I have a very large string of key value pairs (old_string) that is formatted as so:
"visitorid"="gh43k9sk-gj49-92ks-jgjs-j2ks-j29slgj952ks", "customer_name"="larry", "customer_state"="alabama",..."visitorid"="..."
this string is very large since it can be up to 30k customers. I am using this to write a file to upload to an online segmentation tool that requires that it is formatted this way with one modification -- the primary key (visitorid) needs to be tab separated and not in quotes.
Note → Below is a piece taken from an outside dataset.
Simulation summary

FeNi3 (space group Pmmn, no. 59), +3% [100]/[001] shear strain | GGA-PBEsol | density of states within about 0.2 eV of the Fermi level: 0.862 states/eV per atom | spin polarisation near the Fermi level: -62.76 % | largest spin moment on one atom: 2.712 μB | energy relative to the unstrained cell: 2.387 meV/atom | shear stress: 2.405 GPa; vs measured: unstrained Fe0.25Ni0.75 (Pm-3m): ordered moment = 3.1 μB (single crystal, for Fe, 300 K, atomically ordered, neutron scattering)
CGe3 (space group P3m1, no. 156), (0001) in-plane biaxial strain of +1.6%, no out-of-plane cell relaxation | r²SCAN | density of states within about 0.2 eV of the Fermi level: 0.120 states/eV per atom | energy relative to the unstrained cell: 6.179 meV/atom | mean in-plane stress, positive in tension: 3.510 GPa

The end result needs to look like this (note the 4 spaces is a tab):
gh43k9sk-gj49-92ks-jgjs-j2ks-j29slgj952ks "customer_name"="larry", "customer_state"="alabama",...ABC3k9sk-gj49-92ks-dgjs-j2ks-j29slgj9bbbb
I wrote the following function that does this fine, but ive noticed that this portion of the script runs the slowest (I am assuming because regex is generally slow).
def getGUIDS(old_string):
'''
Finds guids in the string and formats it as PK for syncfile
@param old_string the string created from the nested dict
@return old_string_fmt the formatted version
'''
print ('getting ids')
ids = re.findall('("\w{8}-\w{4}-\w{4}-\w{4}-\w{12}",)', cat_string) #looks for GUID based on regex
for element in ids:
new_str = str(element.strip('"').strip('"').strip(",").strip('"') + ('\t'))
old_string_fmt = old_string.replace(element, new_str)
return old_string_fmt
Is there a way this can be done without regex that might speed this up?